## Task item
The answer should be an exact copy of the data.

## Given material
============
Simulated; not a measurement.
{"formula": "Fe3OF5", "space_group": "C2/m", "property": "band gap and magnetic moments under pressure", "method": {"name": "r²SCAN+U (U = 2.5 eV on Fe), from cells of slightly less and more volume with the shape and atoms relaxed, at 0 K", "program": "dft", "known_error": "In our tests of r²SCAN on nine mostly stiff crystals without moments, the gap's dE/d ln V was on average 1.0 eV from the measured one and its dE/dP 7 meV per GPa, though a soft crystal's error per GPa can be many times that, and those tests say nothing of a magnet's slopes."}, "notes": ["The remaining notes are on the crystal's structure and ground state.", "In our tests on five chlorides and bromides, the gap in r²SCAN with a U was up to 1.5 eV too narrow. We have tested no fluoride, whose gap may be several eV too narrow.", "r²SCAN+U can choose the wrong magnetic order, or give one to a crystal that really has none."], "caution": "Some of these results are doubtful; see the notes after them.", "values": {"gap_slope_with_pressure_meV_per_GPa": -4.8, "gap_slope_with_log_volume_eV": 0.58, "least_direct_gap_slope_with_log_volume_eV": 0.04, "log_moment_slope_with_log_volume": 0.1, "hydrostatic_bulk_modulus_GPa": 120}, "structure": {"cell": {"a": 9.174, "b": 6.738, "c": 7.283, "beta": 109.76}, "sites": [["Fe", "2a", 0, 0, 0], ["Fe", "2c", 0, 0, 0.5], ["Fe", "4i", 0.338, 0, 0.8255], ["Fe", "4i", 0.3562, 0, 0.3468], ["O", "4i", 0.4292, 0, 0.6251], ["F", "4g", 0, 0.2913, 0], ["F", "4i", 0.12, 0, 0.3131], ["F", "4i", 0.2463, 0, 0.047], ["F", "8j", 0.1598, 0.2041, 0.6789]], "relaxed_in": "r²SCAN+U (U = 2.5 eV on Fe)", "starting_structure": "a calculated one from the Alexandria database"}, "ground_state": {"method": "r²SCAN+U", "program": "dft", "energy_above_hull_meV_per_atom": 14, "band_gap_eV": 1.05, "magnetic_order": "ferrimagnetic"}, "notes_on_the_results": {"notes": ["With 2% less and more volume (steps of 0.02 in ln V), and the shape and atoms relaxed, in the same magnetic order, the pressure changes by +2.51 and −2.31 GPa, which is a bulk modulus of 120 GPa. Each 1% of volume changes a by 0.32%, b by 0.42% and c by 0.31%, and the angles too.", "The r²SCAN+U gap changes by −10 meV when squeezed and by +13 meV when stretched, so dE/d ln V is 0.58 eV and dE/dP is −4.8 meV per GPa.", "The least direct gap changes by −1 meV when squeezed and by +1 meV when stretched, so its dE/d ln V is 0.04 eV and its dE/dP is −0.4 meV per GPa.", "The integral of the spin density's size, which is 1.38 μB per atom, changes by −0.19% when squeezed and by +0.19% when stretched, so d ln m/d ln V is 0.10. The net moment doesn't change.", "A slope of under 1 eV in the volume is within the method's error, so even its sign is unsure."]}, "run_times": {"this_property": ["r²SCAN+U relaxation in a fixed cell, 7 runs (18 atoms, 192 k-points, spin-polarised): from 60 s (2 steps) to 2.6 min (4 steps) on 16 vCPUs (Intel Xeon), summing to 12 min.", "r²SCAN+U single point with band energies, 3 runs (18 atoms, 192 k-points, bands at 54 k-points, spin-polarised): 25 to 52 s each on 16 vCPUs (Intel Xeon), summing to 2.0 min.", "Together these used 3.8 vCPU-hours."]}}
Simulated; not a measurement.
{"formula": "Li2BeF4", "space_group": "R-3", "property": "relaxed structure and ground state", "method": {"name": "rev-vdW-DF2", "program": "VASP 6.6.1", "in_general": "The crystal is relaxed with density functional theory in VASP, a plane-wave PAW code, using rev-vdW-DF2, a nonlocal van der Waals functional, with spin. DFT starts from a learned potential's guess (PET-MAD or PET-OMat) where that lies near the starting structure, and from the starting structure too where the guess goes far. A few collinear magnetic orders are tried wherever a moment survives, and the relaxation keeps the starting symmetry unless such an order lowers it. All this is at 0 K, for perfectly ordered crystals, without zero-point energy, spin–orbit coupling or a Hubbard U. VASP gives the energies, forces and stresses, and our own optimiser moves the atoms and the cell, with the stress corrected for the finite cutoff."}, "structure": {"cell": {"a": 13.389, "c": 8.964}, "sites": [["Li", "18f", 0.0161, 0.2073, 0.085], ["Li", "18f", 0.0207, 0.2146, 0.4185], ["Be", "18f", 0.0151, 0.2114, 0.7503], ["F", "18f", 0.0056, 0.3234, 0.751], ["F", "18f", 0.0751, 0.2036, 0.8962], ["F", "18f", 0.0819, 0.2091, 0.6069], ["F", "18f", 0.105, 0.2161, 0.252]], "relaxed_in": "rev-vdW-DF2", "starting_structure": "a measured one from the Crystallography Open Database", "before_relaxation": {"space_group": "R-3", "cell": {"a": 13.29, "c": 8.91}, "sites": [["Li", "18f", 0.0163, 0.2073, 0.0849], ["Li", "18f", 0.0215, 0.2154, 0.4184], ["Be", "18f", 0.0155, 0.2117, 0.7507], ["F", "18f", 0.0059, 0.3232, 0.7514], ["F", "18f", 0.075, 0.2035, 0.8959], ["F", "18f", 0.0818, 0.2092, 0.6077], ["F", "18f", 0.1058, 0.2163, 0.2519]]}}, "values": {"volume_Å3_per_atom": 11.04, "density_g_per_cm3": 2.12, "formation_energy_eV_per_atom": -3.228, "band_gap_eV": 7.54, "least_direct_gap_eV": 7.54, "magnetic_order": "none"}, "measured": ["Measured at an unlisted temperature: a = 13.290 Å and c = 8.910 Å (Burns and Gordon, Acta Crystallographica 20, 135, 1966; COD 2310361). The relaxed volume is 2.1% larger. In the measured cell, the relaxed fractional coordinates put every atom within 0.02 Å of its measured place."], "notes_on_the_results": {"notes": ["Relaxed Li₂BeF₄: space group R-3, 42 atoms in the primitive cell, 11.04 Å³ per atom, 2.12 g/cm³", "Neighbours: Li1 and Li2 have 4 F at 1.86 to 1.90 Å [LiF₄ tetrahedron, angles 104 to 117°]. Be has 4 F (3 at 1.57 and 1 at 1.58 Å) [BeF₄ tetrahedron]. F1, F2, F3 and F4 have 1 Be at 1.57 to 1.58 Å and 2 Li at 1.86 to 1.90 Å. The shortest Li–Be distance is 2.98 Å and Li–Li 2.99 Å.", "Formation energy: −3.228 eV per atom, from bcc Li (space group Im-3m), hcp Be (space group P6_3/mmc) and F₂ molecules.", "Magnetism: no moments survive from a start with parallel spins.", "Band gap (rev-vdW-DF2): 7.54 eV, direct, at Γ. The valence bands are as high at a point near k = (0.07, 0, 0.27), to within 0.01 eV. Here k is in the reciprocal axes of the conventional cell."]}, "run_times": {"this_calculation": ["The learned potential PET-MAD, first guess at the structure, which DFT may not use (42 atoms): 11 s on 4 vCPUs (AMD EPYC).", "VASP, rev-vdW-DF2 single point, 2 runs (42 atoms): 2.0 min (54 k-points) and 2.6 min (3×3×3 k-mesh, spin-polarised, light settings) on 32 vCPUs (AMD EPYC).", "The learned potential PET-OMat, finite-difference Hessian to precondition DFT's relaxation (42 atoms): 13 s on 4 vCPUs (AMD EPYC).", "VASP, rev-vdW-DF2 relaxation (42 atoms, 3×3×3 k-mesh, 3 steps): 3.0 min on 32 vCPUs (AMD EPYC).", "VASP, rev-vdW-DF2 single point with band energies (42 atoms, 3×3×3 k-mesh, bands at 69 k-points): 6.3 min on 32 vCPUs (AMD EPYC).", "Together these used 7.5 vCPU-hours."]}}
============
## Task response
Simulated; not a measurement.
{"formula": "Fe3OF5", "space_group": "C2/m", "property": "band gap and magnetic moments under pressure", "method": {"name": "r²SCAN+U (U = 2.5 eV on Fe), from cells of slightly less and more volume with the shape and atoms relaxed, at 0 K", "program": "dft", "known_error": "In our tests of r²SCAN on nine mostly stiff crystals without moments, the gap's dE/d ln V was on average 1.0 eV from the measured one and its dE/dP 7 meV per GPa, though a soft crystal's error per GPa can be many times that, and those tests say nothing of a magnet's slopes."}, "notes": ["The remaining notes are on the crystal's structure and ground state.", "In our tests on five chlorides and bromides, the gap in r²SCAN with a U was up to 1.5 eV too narrow. We have tested no fluoride, whose gap may be several eV too narrow.", "r²SCAN+U can choose the wrong magnetic order, or give one to a crystal that really has none."], "caution": "Some of these results are doubtful; see the notes after them.", "values": {"gap_slope_with_pressure_meV_per_GPa": -4.8, "gap_slope_with_log_volume_eV": 0.58, "least_direct_gap_slope_with_log_volume_eV": 0.04, "log_moment_slope_with_log_volume": 0.1, "hydrostatic_bulk_modulus_GPa": 120}, "structure": {"cell": {"a": 9.174, "b": 6.738, "c": 7.283, "beta": 109.76}, "sites": [["Fe", "2a", 0, 0, 0], ["Fe", "2c", 0, 0, 0.5], ["Fe", "4i", 0.338, 0, 0.8255], ["Fe", "4i", 0.3562, 0, 0.3468], ["O", "4i", 0.4292, 0, 0.6251], ["F", "4g", 0, 0.2913, 0], ["F", "4i", 0.12, 0, 0.3131], ["F", "4i", 0.2463, 0, 0.047], ["F", "8j", 0.1598, 0.2041, 0.6789]], "relaxed_in": "r²SCAN+U (U = 2.5 eV on Fe)", "starting_structure": "a calculated one from the Alexandria database"}, "ground_state": {"method": "r²SCAN+U", "program": "dft", "energy_above_hull_meV_per_atom": 14, "band_gap_eV": 1.05, "magnetic_order": "ferrimagnetic"}, "notes_on_the_results": {"notes": ["With 2% less and more volume (steps of 0.02 in ln V), and the shape and atoms relaxed, in the same magnetic order, the pressure changes by +2.51 and −2.31 GPa, which is a bulk modulus of 120 GPa. Each 1% of volume changes a by 0.32%, b by 0.42% and c by 0.31%, and the angles too.", "The r²SCAN+U gap changes by −10 meV when squeezed and by +13 meV when stretched, so dE/d ln V is 0.58 eV and dE/dP is −4.8 meV per GPa.", "The least direct gap changes by −1 meV when squeezed and by +1 meV when stretched, so its dE/d ln V is 0.04 eV and its dE/dP is −0.4 meV per GPa.", "The integral of the spin density's size, which is 1.38 μB per atom, changes by −0.19% when squeezed and by +0.19% when stretched, so d ln m/d ln V is 0.10. The net moment doesn't change.", "A slope of under 1 eV in the volume is within the method's error, so even its sign is unsure."]}, "run_times": {"this_property": ["r²SCAN+U relaxation in a fixed cell, 7 runs (18 atoms, 192 k-points, spin-polarised): from 60 s (2 steps) to 2.6 min (4 steps) on 16 vCPUs (Intel Xeon), summing to 12 min.", "r²SCAN+U single point with band energies, 3 runs (18 atoms, 192 k-points, bands at 54 k-points, spin-polarised): 25 to 52 s each on 16 vCPUs (Intel Xeon), summing to 2.0 min.", "Together these used 3.8 vCPU-hours."]}}
Simulated; not a measurement.
{"formula": "Li2BeF4", "space_group": "R-3", "property": "relaxed structure and ground state", "method": {"name": "rev-vdW-DF2", "program": "VASP 6.6.1", "in_general": "The crystal is relaxed with density functional theory in VASP, a plane-wave PAW code, using rev-vdW-DF2, a nonlocal van der Waals functional, with spin. DFT starts from a learned potential's guess (PET-MAD or PET-OMat) where that lies near the starting structure, and from the starting structure too where the guess goes far. A few collinear magnetic orders are tried wherever a moment survives, and the relaxation keeps the starting symmetry unless such an order lowers it. All this is at 0 K, for perfectly ordered crystals, without zero-point energy, spin–orbit coupling or a Hubbard U. VASP gives the energies, forces and stresses, and our own optimiser moves the atoms and the cell, with the stress corrected for the finite cutoff."}, "structure": {"cell": {"a": 13.389, "c": 8.964}, "sites": [["Li", "18f", 0.0161, 0.2073, 0.085], ["Li", "18f", 0.0207, 0.2146, 0.4185], ["Be", "18f", 0.0151, 0.2114, 0.7503], ["F", "18f", 0.0056, 0.3234, 0.751], ["F", "18f", 0.0751, 0.2036, 0.8962], ["F", "18f", 0.0819, 0.2091, 0.6069], ["F", "18f", 0.105, 0.2161, 0.252]], "relaxed_in": "rev-vdW-DF2", "starting_structure": "a measured one from the Crystallography Open Database", "before_relaxation": {"space_group": "R-3", "cell": {"a": 13.29, "c": 8.91}, "sites": [["Li", "18f", 0.0163, 0.2073, 0.0849], ["Li", "18f", 0.0215, 0.2154, 0.4184], ["Be", "18f", 0.0155, 0.2117, 0.7507], ["F", "18f", 0.0059, 0.3232, 0.7514], ["F", "18f", 0.075, 0.2035, 0.8959], ["F", "18f", 0.0818, 0.2092, 0.6077], ["F", "18f", 0.1058, 0.2163, 0.2519]]}}, "values": {"volume_Å3_per_atom": 11.04, "density_g_per_cm3": 2.12, "formation_energy_eV_per_atom": -3.228, "band_gap_eV": 7.54, "least_direct_gap_eV": 7.54, "magnetic_order": "none"}, "measured": ["Measured at an unlisted temperature: a = 13.290 Å and c = 8.910 Å (Burns and Gordon, Acta Crystallographica 20, 135, 1966; COD 2310361). The relaxed volume is 2.1% larger. In the measured cell, the relaxed fractional coordinates put every atom within 0.02 Å of its measured place."], "notes_on_the_results": {"notes": ["Relaxed Li₂BeF₄: space group R-3, 42 atoms in the primitive cell, 11.04 Å³ per atom, 2.12 g/cm³", "Neighbours: Li1 and Li2 have 4 F at 1.86 to 1.90 Å [LiF₄ tetrahedron, angles 104 to 117°]. Be has 4 F (3 at 1.57 and 1 at 1.58 Å) [BeF₄ tetrahedron]. F1, F2, F3 and F4 have 1 Be at 1.57 to 1.58 Å and 2 Li at 1.86 to 1.90 Å. The shortest Li–Be distance is 2.98 Å and Li–Li 2.99 Å.", "Formation energy: −3.228 eV per atom, from bcc Li (space group Im-3m), hcp Be (space group P6_3/mmc) and F₂ molecules.", "Magnetism: no moments survive from a start with parallel spins.", "Band gap (rev-vdW-DF2): 7.54 eV, direct, at Γ. The valence bands are as high at a point near k = (0.07, 0, 0.27), to within 0.01 eV. Here k is in the reciprocal axes of the conventional cell."]}, "run_times": {"this_calculation": ["The learned potential PET-MAD, first guess at the structure, which DFT may not use (42 atoms): 11 s on 4 vCPUs (AMD EPYC).", "VASP, rev-vdW-DF2 single point, 2 runs (42 atoms): 2.0 min (54 k-points) and 2.6 min (3×3×3 k-mesh, spin-polarised, light settings) on 32 vCPUs (AMD EPYC).", "The learned potential PET-OMat, finite-difference Hessian to precondition DFT's relaxation (42 atoms): 13 s on 4 vCPUs (AMD EPYC).", "VASP, rev-vdW-DF2 relaxation (42 atoms, 3×3×3 k-mesh, 3 steps): 3.0 min on 32 vCPUs (AMD EPYC).", "VASP, rev-vdW-DF2 single point with band energies (42 atoms, 3×3×3 k-mesh, bands at 69 k-points): 6.3 min on 32 vCPUs (AMD EPYC).", "Together these used 7.5 vCPU-hours."]}}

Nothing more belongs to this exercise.